■ AIM OF THE TASK
Entries follow. Return each line that contains the word "PBEsol".

■ RECORDED DATA

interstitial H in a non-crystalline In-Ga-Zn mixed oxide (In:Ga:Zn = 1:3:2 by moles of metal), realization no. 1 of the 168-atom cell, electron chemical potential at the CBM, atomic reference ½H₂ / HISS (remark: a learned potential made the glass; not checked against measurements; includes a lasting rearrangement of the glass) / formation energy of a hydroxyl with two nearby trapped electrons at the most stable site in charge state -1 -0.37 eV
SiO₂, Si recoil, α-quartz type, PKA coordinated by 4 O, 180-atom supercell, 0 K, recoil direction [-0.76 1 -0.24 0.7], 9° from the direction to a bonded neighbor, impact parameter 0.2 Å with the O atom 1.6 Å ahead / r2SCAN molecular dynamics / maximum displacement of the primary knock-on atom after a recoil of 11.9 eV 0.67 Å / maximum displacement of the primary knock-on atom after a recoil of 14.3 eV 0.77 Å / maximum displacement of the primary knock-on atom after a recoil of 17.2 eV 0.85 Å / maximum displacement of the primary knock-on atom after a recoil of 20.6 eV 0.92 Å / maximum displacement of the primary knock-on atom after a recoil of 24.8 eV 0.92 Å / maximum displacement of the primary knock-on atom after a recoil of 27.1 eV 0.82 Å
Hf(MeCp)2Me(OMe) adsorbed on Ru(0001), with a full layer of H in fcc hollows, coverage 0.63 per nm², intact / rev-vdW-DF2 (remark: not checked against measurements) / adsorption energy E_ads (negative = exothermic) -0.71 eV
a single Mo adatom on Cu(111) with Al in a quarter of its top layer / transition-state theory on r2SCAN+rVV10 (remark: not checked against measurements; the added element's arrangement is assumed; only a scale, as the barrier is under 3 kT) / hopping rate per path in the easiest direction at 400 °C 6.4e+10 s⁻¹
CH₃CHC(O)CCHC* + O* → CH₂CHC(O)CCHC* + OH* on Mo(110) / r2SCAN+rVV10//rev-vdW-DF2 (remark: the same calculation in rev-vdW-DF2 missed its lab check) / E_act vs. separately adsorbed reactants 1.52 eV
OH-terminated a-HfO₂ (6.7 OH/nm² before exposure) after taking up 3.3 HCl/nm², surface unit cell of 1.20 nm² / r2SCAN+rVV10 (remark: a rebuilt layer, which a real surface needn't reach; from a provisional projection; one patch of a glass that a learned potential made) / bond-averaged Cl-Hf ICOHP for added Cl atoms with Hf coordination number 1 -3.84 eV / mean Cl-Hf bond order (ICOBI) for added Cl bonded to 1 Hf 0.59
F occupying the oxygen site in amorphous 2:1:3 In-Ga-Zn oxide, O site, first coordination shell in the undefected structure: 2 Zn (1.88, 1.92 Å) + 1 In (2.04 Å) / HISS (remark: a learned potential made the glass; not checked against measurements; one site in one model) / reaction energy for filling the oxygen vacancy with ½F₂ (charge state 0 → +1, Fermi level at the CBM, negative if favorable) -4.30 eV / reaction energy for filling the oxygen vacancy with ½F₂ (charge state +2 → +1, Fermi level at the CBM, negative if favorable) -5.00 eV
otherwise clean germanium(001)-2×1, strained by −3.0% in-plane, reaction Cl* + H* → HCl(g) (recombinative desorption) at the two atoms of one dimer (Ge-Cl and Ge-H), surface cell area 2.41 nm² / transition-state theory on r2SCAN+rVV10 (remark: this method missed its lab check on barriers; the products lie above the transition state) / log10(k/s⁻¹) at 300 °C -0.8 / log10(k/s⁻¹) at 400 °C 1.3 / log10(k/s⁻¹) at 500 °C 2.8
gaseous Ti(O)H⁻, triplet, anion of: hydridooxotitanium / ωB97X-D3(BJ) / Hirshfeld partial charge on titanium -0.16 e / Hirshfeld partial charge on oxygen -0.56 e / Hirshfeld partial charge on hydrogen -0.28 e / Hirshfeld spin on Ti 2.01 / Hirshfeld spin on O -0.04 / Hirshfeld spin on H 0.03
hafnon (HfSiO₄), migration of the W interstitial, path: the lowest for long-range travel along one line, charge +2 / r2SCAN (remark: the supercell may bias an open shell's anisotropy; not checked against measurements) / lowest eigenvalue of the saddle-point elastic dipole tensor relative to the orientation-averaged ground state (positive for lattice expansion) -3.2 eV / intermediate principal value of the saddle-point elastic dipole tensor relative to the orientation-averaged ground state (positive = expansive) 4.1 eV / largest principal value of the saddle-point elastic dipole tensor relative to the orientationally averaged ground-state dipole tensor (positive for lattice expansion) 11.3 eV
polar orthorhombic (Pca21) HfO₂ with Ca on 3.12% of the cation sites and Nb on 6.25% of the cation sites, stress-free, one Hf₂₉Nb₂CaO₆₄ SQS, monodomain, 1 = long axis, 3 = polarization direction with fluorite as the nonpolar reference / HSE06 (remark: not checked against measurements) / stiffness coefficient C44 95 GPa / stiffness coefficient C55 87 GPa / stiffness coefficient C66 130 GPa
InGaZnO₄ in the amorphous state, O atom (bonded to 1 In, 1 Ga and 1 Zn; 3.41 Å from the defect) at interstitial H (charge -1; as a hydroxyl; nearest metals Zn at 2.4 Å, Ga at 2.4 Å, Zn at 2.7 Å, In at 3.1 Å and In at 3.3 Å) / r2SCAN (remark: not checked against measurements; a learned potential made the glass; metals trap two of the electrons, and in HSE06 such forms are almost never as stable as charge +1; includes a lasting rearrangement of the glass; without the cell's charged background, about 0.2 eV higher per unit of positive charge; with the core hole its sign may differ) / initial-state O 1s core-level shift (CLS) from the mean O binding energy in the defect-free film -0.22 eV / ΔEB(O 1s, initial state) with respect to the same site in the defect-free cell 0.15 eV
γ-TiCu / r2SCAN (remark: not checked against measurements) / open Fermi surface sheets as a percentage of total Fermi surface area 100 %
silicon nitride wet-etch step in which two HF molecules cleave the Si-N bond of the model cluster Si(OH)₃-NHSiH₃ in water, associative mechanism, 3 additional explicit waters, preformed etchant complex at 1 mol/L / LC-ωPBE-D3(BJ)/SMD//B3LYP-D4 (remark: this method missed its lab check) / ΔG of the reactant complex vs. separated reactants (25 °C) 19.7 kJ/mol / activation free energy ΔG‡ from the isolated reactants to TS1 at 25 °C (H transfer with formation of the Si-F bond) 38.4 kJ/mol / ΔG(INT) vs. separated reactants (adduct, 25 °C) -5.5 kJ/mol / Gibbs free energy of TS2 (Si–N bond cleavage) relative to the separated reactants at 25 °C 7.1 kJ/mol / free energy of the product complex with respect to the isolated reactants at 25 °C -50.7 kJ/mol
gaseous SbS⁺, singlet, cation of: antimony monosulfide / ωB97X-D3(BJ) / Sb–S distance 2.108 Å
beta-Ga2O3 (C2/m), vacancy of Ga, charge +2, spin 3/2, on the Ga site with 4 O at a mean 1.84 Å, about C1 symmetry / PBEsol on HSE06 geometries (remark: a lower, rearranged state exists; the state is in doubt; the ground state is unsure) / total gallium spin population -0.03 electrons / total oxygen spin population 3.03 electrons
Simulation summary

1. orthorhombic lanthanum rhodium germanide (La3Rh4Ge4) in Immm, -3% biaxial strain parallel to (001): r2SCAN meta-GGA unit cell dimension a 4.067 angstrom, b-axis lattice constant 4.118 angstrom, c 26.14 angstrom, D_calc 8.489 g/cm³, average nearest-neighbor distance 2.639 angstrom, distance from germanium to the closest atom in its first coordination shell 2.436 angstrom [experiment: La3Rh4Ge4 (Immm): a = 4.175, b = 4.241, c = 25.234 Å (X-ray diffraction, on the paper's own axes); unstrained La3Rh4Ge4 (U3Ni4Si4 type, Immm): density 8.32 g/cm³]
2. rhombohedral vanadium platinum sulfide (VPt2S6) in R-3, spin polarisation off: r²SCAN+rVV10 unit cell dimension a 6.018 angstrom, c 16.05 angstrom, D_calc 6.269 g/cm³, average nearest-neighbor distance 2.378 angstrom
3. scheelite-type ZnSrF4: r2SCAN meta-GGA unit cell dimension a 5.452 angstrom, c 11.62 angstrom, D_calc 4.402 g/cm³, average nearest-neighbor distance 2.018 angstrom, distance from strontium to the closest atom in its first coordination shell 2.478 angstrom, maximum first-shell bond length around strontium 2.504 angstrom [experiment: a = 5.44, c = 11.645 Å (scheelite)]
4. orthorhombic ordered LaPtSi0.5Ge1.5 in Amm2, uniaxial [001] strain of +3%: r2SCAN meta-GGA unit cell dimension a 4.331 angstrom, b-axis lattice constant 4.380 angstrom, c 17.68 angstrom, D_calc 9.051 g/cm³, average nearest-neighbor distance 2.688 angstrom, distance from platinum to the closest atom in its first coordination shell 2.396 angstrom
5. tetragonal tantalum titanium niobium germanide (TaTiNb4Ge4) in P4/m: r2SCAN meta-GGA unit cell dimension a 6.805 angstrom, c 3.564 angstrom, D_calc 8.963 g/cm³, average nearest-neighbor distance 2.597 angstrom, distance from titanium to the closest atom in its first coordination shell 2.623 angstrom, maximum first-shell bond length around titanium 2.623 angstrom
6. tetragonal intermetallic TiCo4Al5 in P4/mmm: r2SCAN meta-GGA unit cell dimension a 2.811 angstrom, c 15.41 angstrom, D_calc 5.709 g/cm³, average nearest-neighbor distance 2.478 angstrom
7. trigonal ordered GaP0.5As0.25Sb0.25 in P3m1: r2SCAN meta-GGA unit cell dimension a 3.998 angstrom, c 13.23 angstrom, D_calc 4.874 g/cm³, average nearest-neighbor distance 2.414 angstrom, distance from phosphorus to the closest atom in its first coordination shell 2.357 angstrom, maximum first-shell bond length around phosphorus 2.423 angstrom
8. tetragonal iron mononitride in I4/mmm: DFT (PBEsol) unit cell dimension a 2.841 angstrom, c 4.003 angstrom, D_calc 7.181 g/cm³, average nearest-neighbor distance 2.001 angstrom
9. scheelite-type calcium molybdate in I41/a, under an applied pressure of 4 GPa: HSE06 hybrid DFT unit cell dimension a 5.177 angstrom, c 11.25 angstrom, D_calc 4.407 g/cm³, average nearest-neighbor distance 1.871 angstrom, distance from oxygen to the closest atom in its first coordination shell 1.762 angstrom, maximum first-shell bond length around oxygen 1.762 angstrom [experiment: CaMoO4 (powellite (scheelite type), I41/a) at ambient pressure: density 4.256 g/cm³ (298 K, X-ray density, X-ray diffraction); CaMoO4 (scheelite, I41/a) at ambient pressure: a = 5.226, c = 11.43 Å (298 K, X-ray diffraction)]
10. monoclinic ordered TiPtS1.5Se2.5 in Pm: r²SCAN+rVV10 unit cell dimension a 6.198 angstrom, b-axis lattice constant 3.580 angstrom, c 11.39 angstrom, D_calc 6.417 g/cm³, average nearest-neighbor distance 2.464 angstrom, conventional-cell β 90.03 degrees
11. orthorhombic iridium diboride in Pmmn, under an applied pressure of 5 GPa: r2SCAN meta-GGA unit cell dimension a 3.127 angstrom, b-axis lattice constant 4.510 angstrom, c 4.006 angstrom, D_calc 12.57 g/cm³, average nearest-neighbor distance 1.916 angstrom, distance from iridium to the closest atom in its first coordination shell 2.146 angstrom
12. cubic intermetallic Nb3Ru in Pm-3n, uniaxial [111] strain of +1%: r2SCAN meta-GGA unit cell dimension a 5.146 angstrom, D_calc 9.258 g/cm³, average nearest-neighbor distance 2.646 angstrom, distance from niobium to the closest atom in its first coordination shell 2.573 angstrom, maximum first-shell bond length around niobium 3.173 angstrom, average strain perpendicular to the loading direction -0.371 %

■ SOLUTION FOR THIS PROBLEM
beta-Ga2O3 (C2/m), vacancy of Ga, charge +2, spin 3/2, on the Ga site with 4 O at a mean 1.84 Å, about C1 symmetry / PBEsol on HSE06 geometries (remark: a lower, rearranged state exists; the state is in doubt; the ground state is unsure) / total gallium spin population -0.03 electrons / total oxygen spin population 3.03 electrons
8. tetragonal iron mononitride in I4/mmm: DFT (PBEsol) unit cell dimension a 2.841 angstrom, c 4.003 angstrom, D_calc 7.181 g/cm³, average nearest-neighbor distance 2.001 angstrom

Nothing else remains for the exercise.